The Supreme Court’s verdict on the MLAs of UP is a clear indictment of the then speaker of the assembly, Kesarinath Tripathi, now heading the state unit of BJP. The SC verdict is binding on the current speaker and he will have to disqualify the remaining 24 MLAs, as the whole process of defection in August-September 2003, which led to the formation of the current government by Mulayam Singh, has been declared illegitimate. If the government of the day has had no legitimacy since inception then today it also has no right under the Constitution to remain in office. Taking the verdict as disqualification of only 13 MLAs is a misinterpretation as, if the defection of the 13 MLAs who broke away first has been declared illegal, how can the remaining 24 who had joined the first set later one-by-one, claim legitimacy for their action?
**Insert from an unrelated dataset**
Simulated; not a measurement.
{"formula": "Ti6RhSe2", "space_group": "P-62m", "property": "orbital make-up of the electronic states", "method": {"name": "r²SCAN, with Löwdin's projections of the states", "program": "our DFT code", "known_error": "In our tests on 61 crystals, our DFT code and VASP agreed within 0.05 eV on a centre and 1 point on a share nine times in ten, but another choice of orbitals often changes a share by 10 to 60% of itself, and typically moves a centre by 0.1 eV, or by 0.3 for an early metal's d and 0.7 for a metal's p."}, "notes": ["Our DFT code projects the states on free atoms' orbitals, made orthogonal by Löwdin's method, and our own script averages over energy, so counts and shares are approximate.", "A shell's centre is the mean energy of the middle 80% of its filled states, over all its element's atoms, and its marks are the means around their 10% and 90% points. Its count includes its share of the bonds, so a formally empty shell has one too.", "Energies are from the Fermi level, and states are counted down to −12 eV, or −17 for Ti 3d and Se 4p. A shell may have gaps between its marks, so its centre is a mean and needn't be a level. Weight in a distant band can pull a mark far out, and the centre too.", "Densities of states are of both spins, and are converged to about 5%, except beside narrow peaks and in dips. Those at the Fermi level are averaged over about 0.1 eV, so beside a steep edge they take in its tail.", "The rest of the states lies in shells that aren't named, such as most elements' outer s, or in no orbital, as between the atoms. Most metals' empty p shells aren't projected on, so their neighbours' counts and shares take in part of that weight.", "These states are calculated without spin–orbit coupling, which would split Se 4p."], "structure": {"cell": {"a": 7.002, "c": 3.402}, "sites": [["Ti", "3f", 0.4163, 0, 0], ["Ti", "3g", 0.7416, 0, 0.5], ["Rh", "1a", 0, 0, 0], ["Se", "2d", "1/3", "2/3", 0.5]], "relaxed_in": "r²SCAN", "starting_structure": "a calculated one from the Alexandria database"}, "values": {"filled_shells": {"Ti 3d": {"electrons_per_atom": 3.0, "centre_eV": -1.67, "lower_mark_eV": -5.2, "upper_mark_eV": -0.3}, "Rh 4d": {"electrons_per_atom": 8.2, "centre_eV": -3.68, "lower_mark_eV": -4.3, "upper_mark_eV": -2.3}, "Se 4p": {"electrons_per_atom": 4.5, "centre_eV": -5.86, "lower_mark_eV": -7.1, "upper_mark_eV": -3.7}}, "states_at_the_fermi_level_per_eV_per_atom": 0.59, "mean_states_per_eV_per_atom_in_ranges_from_the_fermi_level": {"−1.5 to 0 eV": 1.0, "−0.3 to 0 eV": 0.82, "0 to 0.3 eV": 0.51, "0 to 1.5 eV": 0.99}, "shares_at_the_fermi_level_percent": {"Ti 3d": 86, "Rh 4d": 5, "Se 4p": 1, "the rest": 8}, "states_at_the_fermi_level_per_eV_per_atom_of_its_element": {"Ti 3d": 0.76, "Rh 4d": 0.25, "Se 4p": 0.033}}, "ground_state": {"method": "r²SCAN", "program": "our DFT code", "energy_above_hull_meV_per_atom": 71, "magnetic_order": "none"}, "notes_on_the_results": {"notes": ["Within 1.5 eV of the Fermi level the density of states, per eV and atom and averaged over about 0.1 eV, is highest (1.61) at +1.30 eV. Within 1.5 eV of the Fermi level it is lowest (0.50) at +0.25 eV."]}, "run_times": {"this_property": ["Our DFT code, r²SCAN single point with density of states (9 atoms, 360 k-points, 2,299-point k-mesh for the density of states): 94 s on 4 vCPUs (Intel Xeon)."]}}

If the current speaker, an MLA from the Samajwadi Party, shows any obstinacy in heeding the advice of the Supreme Court, the governor should not hesitate in taking the lawful initiative.

Ring in the new

May and June are going to be very important vis a vis decisions on key posts. The government has to make up its mind over the nominations for not only the president and vice president, but also of cabinet secretary and home secretary. The slots are all falling vacant in the coming six months as the expiry of their individual terms has surprisingly coincided in such a short period.